I’m talking about yesterday’s decision by the U.S. Court of Appeals for the District of Columbia that overturned an SEC rule requiring public companies to give proxy access to candidates for director not chosen by the CEO.  The decision is available at http://www.cadc.uscourts.gov/internet/opinions.nsf/89BE4D084BA5EBDA852578D5004FBBBE/$file/10-1305-1320103.pdf.

One reason for the decision (said the court) was that “The Commission instead relied exclusively and heavily upon two relatively unpersuasive studies, one concerning the effect of ‘hybrid boards’ (which include some dissident directors) and the other concerning the effect of proxy contests in general, upon shareholder value.”  Thank God someone is out there defending us from agency reliance on ”relatively unpersuasive studies”!  Isn’t the SEC supposed to decide what is persuasive and unpersuasive – not the judiciary?

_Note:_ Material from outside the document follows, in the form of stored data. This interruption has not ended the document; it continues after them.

With DFT-LDA, we obtain for a neutral zinc antisite on the mercury site in trigonal MgHgZn₂Te₄ (P3m1) (32-site supercell, all Δμ = 0 relative to the elemental phases) (remark: doubtful: the cell isn't fully relaxed) an E_form of -0.6 eV. With HSE06 hybrid DFT, we obtain for a neutral missing ruthenium atom in tetragonal LaRuIn₅ (P4/mmm) (28-site supercell, all Δμ = 0 relative to the elemental phases) (remark: doubtful: it includes the strain energy of another functional's geometry) an E_form of 0.9 eV. With HSE06 hybrid DFT, we obtain for a neutral missing tungsten atom in tetragonal NbWMo₂ (P4/mmm) (32-site supercell, all Δμ = 0 relative to the elemental phases) (remark: doubtful: it includes the strain energy of another functional's geometry) an E_form of 5.3 eV. Calculations on a neutral missing antimony atom (site 3 of 3) in triclinic In₅GaSb₆ (P1) (36-site supercell, all Δμ = 0 relative to the elemental phases) with DFT-LDA (remark: doubtful: it includes the strain energy of another functional's geometry) yield an E_form of 2.8 eV. With r2SCAN meta-GGA, we obtain for a neutral Ge vacancy (next to 2 Ge, 2 Mo, 3 Si and 3 W) in W2MoGe3Si3 (Cm) (27-atom cell, from the pure elements) an E_form of 1.8 eV. With HSE06 hybrid DFT, we obtain for a neutral boron antisite on the mercury site in rhombohedral HgB₂SnO₆ (R-3) (40-site supercell, all Δμ = 0 relative to the elemental phases) (remark: doubtful: it includes the strain energy of another functional's geometry) an E_form of 0.2 eV. Calculations on a neutral aluminum antisite on the selenium site in monoclinic AlSeAt (C2/m) (36-site supercell, all Δμ = 0 relative to the elemental phases) with rVV10 yield an E_form of 3.6 eV. With DFT-LDA, we obtain for a neutral missing nickel atom in hexagonal Ni₂Si₃ (P6₃/mmc) (Si-rich environment, 40 atoms per supercell) (remark: doubtful: it includes the strain energy of another functional's geometry) an E_form of 1.2 eV. Calculations on a neutral titanium antisite on the cobalt site (6-fold site) in orthorhombic Co₂TiO₄ (Imma) (28-site supercell, all Δμ = 0 relative to the elemental phases) with HSE06 hybrid DFT (remark: not the ground state; doubtful: it includes the strain energy of another functional's geometry) yield an E_form of -3.0 eV. Calculations on a neutral native gadolinium interstitial in rhombohedral CsGdS₂ (R-3m) (28-site supercell, all Δμ = 0 relative to the elemental phases) with PET-OMat-S (machine-learned potential) yield an E_form of 2.8 eV. With vdW-DF-cx, we obtain for a neutral missing copper atom in rhombohedral Mg₂NiCu₃ (R-3m) (24-site supercell, all Δμ = 0 relative to the elemental phases) (remark: doubtful: it includes the strain energy of another functional's geometry) an E_form of 1.5 eV. Calculations on a neutral missing magnesium atom (site 1 of 5) in tetragonal Mg₁₂In₃Bi (P4/mmm) (32-site supercell, all Δμ = 0 relative to the elemental phases) with r2SCAN meta-GGA yield an E_form of 0.9 eV. Calculations on a neutral missing indium atom in tetragonal Pd₉AuIn₂ (P4/mmm) (24-site supercell, all Δμ = 0 relative to the elemental phases) with DFT (PBEsol) yield an E_form of 3.5 eV. Calculations on a neutral native niobium interstitial in monoclinic Lu₂AlNbO₇ (Cm) (33-site supercell, all Δμ = 0 relative to the elemental phases) with MACE-MPA-0 (machine-learned potential) yield an E_form of 3.2 eV. With optPBE-vdW, we obtain for a neutral Zn-on-Pd antisite in PdZn3 (I4/mmm) (36-atom cell, Zn-rich) (remark: doubtful: it includes the strain energy of another functional's geometry) an E_form of 0.3 eV. With DFT (PBEsol), we obtain for a neutral missing zinc atom in tetragonal VPd₂Zn (P4/mmm) (32-site supercell, all Δμ = 0 relative to the elemental phases) an E_form of 1.7 eV. Calculations on a neutral H interstitial in CsRb2Ag3Bi2 (R-3m) (32-atom cell, from the pure elements) with rVV10 (remark: doubtful: it includes the strain energy of another functional's geometry) yield an E_form of 0.9 eV. With r2SCAN meta-GGA, we obtain for a neutral missing cobalt atom (next to 4 Al and 4 Ga) in tetragonal Co₃Ga₂Al (P4/mmm) (24-site supercell, all Δμ = 0 relative to the elemental phases) (remark: doubtful: it includes the strain energy of another functional's geometry) an E_form of 0.4 eV. Calculations on a neutral phosphorus antisite on the copper site (site 2 of 2) in triclinic Y₂Cu₂P₃ (P-1) (28-site supercell, all Δμ = 0 relative to the elemental phases) with AM05 (remark: doubtful: it includes the strain energy of another functional's geometry) yield an E_form of 2.0 eV. With optB88-vdW, we obtain for a neutral La vacancy (site 2 of 2) in La3Rh9B2Ge (P-3m1) (30-atom cell, from the pure elements) (remark: doubtful: it includes the strain energy of another functional's geometry) an E_form of 6.4 eV. Calculations on a neutral missing titanium atom (site 2 of 2) in rhombohedral Zr₂Ti₃C₅ (R-3m) (40-site supercell, all Δμ = 0 relative to the elemental phases) with r2SCAN+D3(BJ)-ATM yield an E_form of 9.9 eV. With BEEF-vdW, we obtain for a neutral missing silver atom in monoclinic NiAgS₄ (P2/c) (24-site supercell, all Δμ = 0 relative to the elemental phases) (remark: doubtful: it includes the strain energy of another functional's geometry) an E_form of 0.5 eV. Calculations on a neutral missing barium atom in tetragonal Ba₂AuInO₄ (P4/mmm) (32-site supercell, all Δμ = 0 relative to the elemental phases) with HSE06 hybrid DFT (remark: doubtful: it includes the strain energy of another functional's geometry) yield an E_form of 8.1 eV. Calculations on a neutral missing selenium atom (next to 2 Cd, 1 Mg and 1 Zn) in tetragonal Mg₃Cd₃Zn₂Se₈ (P-4) (32-site supercell, all Δμ = 0 relative to the elemental phases) with r2SCAN+D4 (remark: doubtful: it includes the strain energy of another functional's geometry) yield an E_form of 3.2 eV. With N12, we obtain for a neutral magnesium antisite on the scandium site (next to 12 Fe, 1 Mg and 3 Sc) in rhombohedral MgSc₃Fe₈ (R3m) (36-site supercell, all Δμ = 0 relative to the elemental phases) (remark: doubtful: it includes the strain energy of another functional's geometry) an E_form of 1.1 eV. Calculations on a neutral missing selenium atom (site 3 of 3) in monoclinic Pb₈S₅Se₃ (Pm) (32-site supercell, all Δμ = 0 relative to the elemental phases) with SevenNet-0 (machine-learned potential) yield an E_form of 1.4 eV. With HSE06 hybrid DFT, we obtain for a neutral Ga vacancy (site 6 of 6) in Ga6AlAs4Sb3 (P1) (28-atom cell, from the pure elements) (remark: doubtful: it includes the strain energy of another functional's geometry) an E_form of 3.3 eV. With DFT (PBEsol), we obtain for a neutral phosphorus antisite on the arsenic site (site 4 of 4) in rhombohedral Al₄B₃P₃As₄ (R3m) (56-site supercell, all Δμ = 0 relative to the elemental phases) an E_form of -0.7 eV. With PBEsol+D3(BJ), we obtain for a neutral missing tellurium atom (site 4 of 4) in monoclinic Cd₄ZnSeTe₄ (Cm) (30-site supercell, all Δμ = 0 relative to the elemental phases) (remark: doubtful: it includes the strain energy of another functional's geometry) an E_form of 2.8 eV. Calculations on a neutral missing barium atom in orthorhombic BaPd₄B (Pnma) (24-site supercell, all Δμ = 0 relative to the elemental phases) with HSE06 hybrid DFT (remark: doubtful: it includes the strain energy of another functional's geometry) yield an E_form of 3.5 eV. With HSE06 hybrid DFT, we obtain for a neutral native hydrogen interstitial in tetragonal FrNaH₂ (P4/nmm) (32-site supercell, all Δμ = 0 relative to the elemental phases) (remark: doubtful: it includes the strain energy of another functional's geometry) an E_form of 2.3 eV. With HSE06 hybrid DFT, we obtain for a neutral native selenium interstitial in monoclinic SnGe₄SSe₄ (Cm) (30-site supercell, all Δμ = 0 relative to the elemental phases) (remark: doubtful: it includes the strain energy of another functional's geometry) an E_form of 1.8 eV.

Calculations on Ag substituting for Pt (next to 2 Co, 2 Pt and 6 Si) in CoPt2NiSi4 in Pm (under +0.5% of biaxial strain in the (001) plane (on the ordered crystal's own axes), 25% Ag) with DFT-LDA yield a DOS within ~0.4 eV of E_F of 0.304 states/eV per atom.
Calculations on the (100) surface of Zn5S3Se2 in C2 (17.3 Å film) with HSEsol yield a calculated smallest valence-to-conduction band gap at the same k-point of 2.285 eV.
Calculations on MoPt2-type VPt₂(001) (8.4 Å film) with DFT (r2SCAN) yield a DOS within ~0.2 eV of E_F of 1.248 states/eV per atom.
Calculations on Ni₃Sn₄ intermetallic in C2/m, no. 12 with DFT (PBEsol) yield a DOS within ~0.2 eV of E_F of 0.406 states/eV per atom.
Calculations on Ge substituting for N (site 1 of 2) in β-Si3N4 in P63/m (1 in 16) with SevenNet-0 (machine-learned potential) yield a substitutional energy of 7.43 eV.
Calculations on a neutral germanium vacancy in ordered MgGe₀.₅Si₀.₅O₃ in R3, no. 146 (40-atom cell) with DFT (r2SCAN) yield a total spin moment m_s of the cell of 4 μB and a maximum spin magnetic moment on a single atom of 0.534 μB.
With DFT-LDA, we obtain for Ge₅Si₂C(112̄0) in P3m1, no. 156 (3.8 Å film) an E_vac − E_VBM of 5.00 eV.
With DFT (PBEsol), we obtain for a neutral lithium vacancy in LiRuIn₂ intermetallic in Fm3̄m, no. 225 (32-atom cell) a mean radial shift ⟨Δr⟩ of the defect's first neighbours (negative if inward) of -0.107 angstrom and a largest atomic shift in the host crystal of 0.107 angstrom.
With MACE-MPA-0+D3(BJ) (machine-learned potential), we obtain for indium gallium aluminum antimonide (In₂Ga₃AlSb₆) in Cm, no. 8 an aggregate shear-wave velocity V_S of 2.074 km s⁻¹ and a Debye temperature from elastic constants of 220.8 K.
With PBE+D3(BJ), we obtain for Si₂CGe(112̄0) in P3m1, no. 156 (5.2 Å film) a DOS within ~0.2 eV of E_F of 0.481 states/eV per atom.
Calculations on a (110)-oriented film of LaCu₂In intermetallic (about 7 Å thick, with Pd for the outermost In) with revPBE yield a DOS within ~0.2 eV of E_F of 0.485 states/eV per atom.
With DFT (PBEsol), we obtain for Ga2Al2As3P in Fmm2 a density of 4.210 g/cm^3, an average nearest-neighbour interatomic distance of 2.404 angstrom, a lattice constant a of 7.945 angstrom, a b of 7.947 angstrom, a c of 11.22 angstrom and a mean nearest-neighbour (NN) distance of phosphorus for a coordination number of 4 of 2.376 angstrom.
Calculations on cadmium zinc selenide (CdZn₂Se₃) in P3m1, no. 156 with HSE06@PBE yield a calculated smallest valence-to-conduction band gap at the same k-point of 1.891 eV.
With DFT (PBEsol), we obtain for an aluminum-on-silicon substitution (site 1 of 2) in ordered Ge₀.₂₅Si₀.₇₅O₂ in C2, no. 5 (1 in 6) a substitutional energy of 2.74 eV.
With DFT (PBEsol), we obtain for HfTa2Ge6 in C222 a DOS within ~0.2 eV of E_F of 0.245 states/eV per atom.
With rev-vdW-DF2, we obtain for TaMoSTe3 in P3m1 (remark: doubtful) a DOS within ~0.4 eV of E_F of 0.495 states/eV per atom.
Calculations on collapsed tetragonal CaFe₂As₂(100) in I4/mmm, no. 139 (7.9 Å film) with DFT (PBEsol) (remark: doubtful) yield an average nearest-neighbour interatomic distance of 2.415 angstrom, a z_max − z_min of the slab's atomic positions of 6.198 angstrom and a separation of the closest pair of atoms of 2.237 angstrom.
Calculations on CrCS in Pmn21 with DFT-LDA (remark: without LO-TO splitting) yield a highest-frequency Γ mode without LO–TO splitting of 852 1/cm.
Calculations on a neutral tungsten vacancy in tantalum tungsten silicide (TaWSi₄) in C2/m, no. 12 (36-atom cell, from the pure elements) with DFT (r2SCAN) (remark: doubtful: it includes the strain energy of another functional's geometry) yield a ΔE_f of 4.10 eV.
With DFT (PBEsol), we obtain for a (001) slab of indium antimonide (InSb) in Pa3̄, no. 205 (4.0 Å film) a specific surface energy of 0.31 J/m².
With HSE06@PBE, we obtain for ordered Mg₀.₄Zn₀.₆O in Imm2, no. 44 a calculated largest gap near E_F of 3.399 eV and a calculated occupied-unoccupied gap of 3.399 eV. Measurements on Mg0.4Zn0.6O (alloy, wurtzite, P63mc) find an optical gap of 4.35 eV (film, 298 K, direct-gap plot, excitonic edge, barrier layer, optical transmittance).
With DFT (PBE), we obtain for a (100) slab of molybdenum arsenide (MoAs₂) in C2/m, no. 12 (15.8 Å film) a DOS within ~0.2 eV of E_F of 0.513 states/eV per atom.
With optB86b-vdW, we obtain for a 2D form of ordered W₀.₅Mo₀.₅Se₂ in Pmma, no. 51 (1 layer) a calculated bandgap of 1.52 eV. Experimentally, W0.5Mo0.5Se2 (monolayer, P63/mmc) has an optical gap of 1.63 eV (monolayer, 12 K, photoluminescence).
With DFT (PBEsol), we obtain for the (010) surface of orthorhombic PtSi in Pnma (5.5 Å film) a specific surface energy of 1.84 J/m².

Computed values

Within r²SCAN, the (100)-oriented twin boundary within monoclinic HfO₂ (remark: not checked against measurements) is found to have a W_sep (work of separation) of 3.77 J/m^2.

Within rev-vdW-DF2, the band of the rock of CH3 bonded to N (the 2nd highest in wavenumber of 3 such; 3 modes per cell) at the reacting site before the step O-H* + O-Hf(C5H5)(NMe2)2* → (O)2Hf(C5H5)(NMe2)* + HNMe2 (earlier: HfCp(NMe2)3 binds at O-H and loses NMe2 as HNMe2) on a-SiO₂ with 4.1 surface OH sites per nm² (cell area 1.5 nm²) (remark: not checked against measurements; one small patch, and a learned potential made the glass) is found to have a per-cell infrared absorption intensity for light polarized normal to the surface of 14 km/mol.

Within binary-encounter-Bethe (BEB) theory on Hartree-Fock orbitals with an ωB97M-V threshold, gaseous AlF2(NH2) (name: amidodifluoroaluminium) (remark: not checked against measurements) is found to have a Maxwellian electron-impact ionization rate coefficient at T_e = 2 eV of 6.8e-17 m³/s, a Maxwellian electron-impact ionization rate coefficient at T_e = 3 eV of 6.4e-16 m³/s, a Maxwellian electron-impact ionization rate coefficient at T_e = 5 eV of 5.1e-15 m³/s and a Maxwellian electron-impact ionization rate coefficient at T_e = 10 eV of 3.3e-14 m³/s.

Within r²SCAN, an In atom (with a share of the trapped electrons; neighbours O at 2.07, 2.14, 2.16 and 2.21 Å; nearest metal Ga at 2.68 Å; 2.1 Å from the defect) at an O vacancy holding one H (charge -1; as H on metal; the missing O was bonded to 1 In and 2 Ga; nearest metals Ga at 1.8 Å, Ga at 1.8 Å, In at 2.1 Å, Ga at 3.6 Å and Ga at 3.6 Å) in amorphous phase of In-Ga-Zn-O with 2:3:1 cation stoichiometry (remark: not checked against measurements; a learned potential made the glass; it may ionize in a larger cell; metals trap two of the electrons, and in HSE06 such forms are almost never as stable as charge +1; without the cell's charged background, about 0.2 eV higher per unit of positive charge; with the core hole its sign may differ) is found to have an initial-state In 1s core-level binding energy shift relative to the In average in the defect-free film of -0.11 eV and an initial-state contribution to the In 1s binding energy shift, referenced to the same atom with no defect present of 0.20 eV.

hcp Zn (P63/mmc) was studied in r²SCAN with spin–orbit coupling (remark: not checked against measurements), where its (ρ₀λ)_a, constant mean free path equals 10.4 ×10⁻¹⁶ Ω m², its ρ₀λ product along c (constant mean free path approximation) equals 7.97 ×10⁻¹⁶ Ω m² and its directionally averaged resistivity–mean free path product, constant-λ approximation equals 9.44 ×10⁻¹⁶ Ω m².

The reaction GeH2(g) + Cl* → GeH2Cl* (insertion in a surface bond) at a surface Ge atom on chlorine-passivated germanium (111) surface (1.25 nm² surface cell) was studied in r²SCAN+rVV10 (remark: not checked against measurements; other bonds change too), where its E_ads before reaction (negative = bound) equals -0.95 eV and its reaction energy relative to the separated reactants equals -2.35 eV.

Within r²SCAN, interstitial O₂ in a-InGaZnO with In:Ga:Zn = 1:4:1 (at a site beside a void where it rests at charge 0 as a triplet O2 molecule, with O bonded to Zn at 2.37 Å, and O bonded to Zn at 2.50 Å, Fermi level at the conduction band minimum, against O2 gas) (remark: a learned potential made the glass; not checked against measurements, and a related check on crystals missed; without dispersion; one site in one model) is found to have a charged-state formation energy (q = 0) of 0.41 eV, a charged-state formation energy (q = -1) of -0.30 eV and a charged-state formation energy (q = -2) of -0.42 eV.

A free-standing 0.65 nm diameter [0001] nanowire of NbSi2 (P6222) (15 atoms per repeat, as Nb5Si10, 300 K, current along the wire) was studied in PBEsol + non-self-consistent spin-orbit coupling on rescaled r²SCAN geometries (remark: not checked against measurements; partly reconstructed from the ideal cut), where its conductance in the ballistic limit (Fermi energy shifted by -0.2 eV) equals 2.65 G₀, its conductance in the ballistic limit (Fermi energy shifted by -0.1 eV) equals 2.89 G₀, its conductance in the ballistic limit (Fermi energy shifted by +0.1 eV) equals 3.00 G₀ and its conductance in the ballistic limit (Fermi energy shifted by +0.2 eV) equals 2.11 G₀.

Within DD-r²SCAN, the point defect Tc_In in bixbyite In₂O₃ (Ia3̄, #206) (most stable geometry for each charge state) (remark: not checked against measurements) is found to have a relaxation volume in charge state +1 with the Fermi level at the valence band maximum of -4.6 Å3 and a charge-state +1 relaxation volume, Fermi level pinned to the conduction band edge of 1.1 Å3.

Within r²SCAN+rVV10, the reaction O-H* + MoO2Cl2 → O-MoO2Cl* + HCl at a full inhibitor layer of butylphosphonic acid (bound by BuPO3H2 + OH* → PC4H10O3* + H2O; 3.4 per nm²), less one molecule per cell, on amorphous MoO₃ with 4.1 × 10¹⁴ OH/cm² (model of Mo native oxide) (1.46 nm² supercell) (remark: not checked against measurements; from a constrained structure, not a true saddle; one patch of a glass that a learned potential made; the products lie above the transition state; the reference layer relaxed to a lower form) is found to have a ΔE_TS (vs. separated reactants) of -0.21 eV and a shift of the transition-state energy by the inhibitor, inhibited less uninhibited surface, each at its best site of -0.23 eV.

gaseous CoI2 (name: cobalt diiodide) was studied in ωB97M-V//ωB97X-D3(BJ) (remark: a ground state's spin is unsure), where its energy change of the cation on relaxation from the neutral geometry equals 0.00 eV.

Within RPBE//r²SCAN+rVV10, the etch step (*Si)2(*SiH)Si(OH) + HF(g) + HF(g) → (*Si)(*SiH)SiF(OH) + *SiH + HF(g) (HF breaking the Si-Si back bond, with a second HF as the proton's relay) on half-OH, half-H terminated Si(100)-(2×1) surface (one of each per dimer, every OH on the same side of the row) (1.18 nm² surface cell) (remark: not checked against measurements) is found to have a co-adsorption energy of both molecules before reaction (negative if bound) of -0.76 eV, a ΔE_rxn (separated reactants → separated products) of -0.38 eV, a ΔE_rxn (separated reactants → adsorbed products, before desorption) of -0.36 eV and a desorption energy of the volatile product of -0.01 eV.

DFT results

Calculations on nickel bromide (space group R-3m) (+2.4% (0001) biaxial strain, out-of-plane dimension fixed) with DFT (LDA) yield a net spin moment of 0.67 Bohr magnetons per atom.

With DFT (r2SCAN), we obtain for VN (space group P63/mmc) a volume per atom of 8.6 Å³/atom. Experiment gives VN (Fm-3m) a volume of 8.82 Å³/atom (293 K, diffraction).

Calculations on AlGaO3 (space group R3c) (under biaxial strain of +1.2% in the (0001) plane) with DFT (r2SCAN) yield a static dielectric constant κ of 12.7.

With rev-vdW-DF2, we obtain for BiSbTe3 (space group P3m1) (uniaxially strained by +1.5% along [11-20]) an elastic strain energy of 1.089 meV atom⁻¹ and a uniaxial stress (+ tensile, − compressive) of 0.692 GPa.

With DFT-PBEsol, we obtain for InSe (space group I4/mcm) (-3% uniaxial strain along [001], other dimensions held) an elastic strain energy of 6.135 meV atom⁻¹ and a uniaxial stress (+ tensile, − compressive) of -2.514 GPa.

Calculations on In3PAs2 (space group I-4m2) (under biaxial strain of +3% in the (001) plane) with SevenNet-l3i5 (machine-learned potential) yield an elastic strain energy of 11.65 meV atom⁻¹ and a mean in-plane stress (negative in compression) of 2.134 GPa.

Calculations on ordered W0.25Mo0.75Te2 (space group Pm) (under 4 GPa pressure) with optB88-vdW yield a calculated energy band gap of 0.00 eV.

With PET-OMat-S (machine-learned potential), we obtain for Ga3As2Sb (space group Imm2) (under biaxial strain of -1.5% in the (001) plane) an elastic strain energy of 3.517 meV atom⁻¹ and a mean in-plane stress (negative in compression) of -1.467 GPa.

With PBE+U, we obtain for Sr2LuNi3O7 (space group Pmm2) a lattice parameter a of 3.884 Å, a length of lattice vector b of 11.31 Å and a lattice parameter c of 3.779 Å.

Calculations on Cs2PbSnBr6 (space group P4/m) (under 4 GPa pressure) with GLLB-SC yield a calculated energy band gap of 0.90 eV.

Calculations on Ba2YCu5S6 (space group C2/m) (under biaxial strain of +0.75% in the (100) plane) with DFT-PBEsol yield a calculated energy band gap of 0.89 eV.

Calculations on ordered Sn0.25Si0.75O2 (space group Cmmm) with DFT-PBE yield a calculated lowest direct band-gap energy E_dir of 3.422 eV.

Calculations on TaOS (space group Pmn2_1) (under 1.5 GPa pressure) with LAK yield a calculated energy band gap of 0.00 eV.

Calculations on Pb3SnHf2O9 (space group P4/mmm) with MACE-MPA-0 (machine-learned potential) (remark: without LO-TO splitting) yield a highest Γ-point phonon frequency of 731 1/cm.

Calculations on MoSi2C3 (space group P3m1) (+1% biaxial strain in the (0001) plane) with DFT-PBEsol yield a strain perpendicular to the (0001) plane of -0.461 %.

With hybrid DFT (HSE06), we obtain for IrCo3GeSi3 (space group R3) (under 5 GPa pressure) a calculated lowest direct band-gap energy E_dir of 0.154 eV.

With PBE+D3(BJ), we obtain for TiSnS4 (space group P3m1) a lattice parameter a of 3.529 Å, a lattice parameter c of 11.49 Å, a crystallographic density Dx of 3.950 g/cm3 and a mean nearest-neighbor separation of 2.497 Å.

With CHGNet 0.3.0 (machine-learned potential), we obtain for ordered In0.5Ga0.5Te (space group R-3m) (remark: without LO-TO splitting) a highest Γ-point phonon frequency of 92 1/cm.

Calculations on PtIrGe2 (space group Pmc21) (-1.6% biaxial strain in the (001) plane) with PET-OMat-S (machine-learned potential) yield an elastic strain energy of 5.867 meV atom⁻¹ and a mean in-plane stress (negative in compression) of -3.628 GPa.

With DFT-PBE, we obtain for CaCd2P2 (space group P-3m1) a calculated energy band gap of 0.97 eV. In the lab, CaCd2P2 (P-3m1) shows a band gap of 1.58 eV (powder, photoluminescence).

Calculations on TiOHCl (space group Pmm2) with DFT-PBE yield a net spin moment of 0.27 Bohr magnetons per atom.

With HSE06@PBE, we obtain for indium oxide (space group R-3c) (under 15 GPa pressure) a calculated lowest direct band-gap energy E_dir of 3.199 eV. When In2O3 (cubic, Ia-3) at ambient pressure is measured, the band gap is 2.8 eV.

With optB88-vdW, we obtain for bismuth niobate (space group Cmmm) a calculated lowest direct band-gap energy E_dir of 1.412 eV. Measurements on BiNbO4 (P-1) find an optical gap of 3.36 eV (at an unstated temperature, by diffuse reflectance, on a polycrystal).

Calculations on HgZnTe2 (space group R3m) with PBE+D4 yield a lowest optical-branch frequency at the BZ center (negative for an imaginary mode) of 44.44 1/cm.

With HSE06@PBE, we obtain for ordered Sn0.5Si0.5O2 (space group Cmmm) (+2% (001) biaxial strain, out-of-plane dimension fixed) a calculated energy band gap of 3.53 eV.

With MACE-MPA-0 (machine-learned potential), we obtain for IrPtNi2Si4 (space group Pm) (remark: without LO-TO splitting) a highest Γ-point phonon frequency of 427 1/cm.

With DFT-PBE, we obtain for spinel CuGa2O4 (space group Fd-3m) an electronic density of states near the Fermi level (within about 0.4 eV) of 0.459 states/eV per atom, a spin polarization P close to the Fermi level of -79.27 % and a max. atomic spin moment ms of 0.612 Bohr magnetons.

With RPBE, we obtain for Al2NP (space group P3m1) an E_form of -0.58 eV per atom.

With PET-OMAD-S (machine-learned potential), we obtain for Ga3P2As (space group P-4m2) (uniaxially strained by +1.5% along [100]) a volume per atom of 21.1 Å³/atom.

With DFT-PBEsol, we obtain for GdRu3 (space group Pm-3m) a net spin moment of 1.51 Bohr magnetons per atom.

With SevenNet-0 (machine-learned potential), we obtain for Ni3Sn2Bi2 (space group Cm) (-1% uniaxial strain along [100]) a volume per atom of 19.7 Å³/atom.

Calculations on SmY2O4Cl (space group P4/mmm) with DFT (r2SCAN) yield an electronic density of states near the Fermi level (within about 0.2 eV) of 0.582 states/eV per atom, a spin polarization P close to the Fermi level of 100 % and a max. atomic spin moment ms of 4.877 Bohr magnetons.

The court also agreed with the Roundtables’s argument that “the Commission acted arbitrarily and capriciously by ‘entirely fail[ing] to consider an important aspect of the problem,’ … to wit, how union and state pension funds might use [the rule]. Commenters expressed concern that these employee benefit funds would impose costs upon companies by using [the rule] as leverage to gain concessions, such as additional benefits for unionized employees, unrelated to shareholder value.   … there is good reason to believe institutional investors with special interests will be able to use the rule and, as more than one commenter noted, ‘public and union pension funds’ are the institutional investors ‘most likely to make use of proxy access.”‘

Those damned unions!

Since when has a union or a state pension fund ever successfully used the proxy system to benefit themselves in a way unrelated to shareholder value?  The court cites no examples.  Let’s see, has anyone ever used the system to benefit themselves over the shareholders?  Does anyone remember Enron, Tyco, Countrywide?  Management is the only special interest that can use corporate governance for its own interest at the shareholders’ expense.  Unfortunately, the Court didn’t recognize – or doesn’t want to recognize – that such a divergence exists.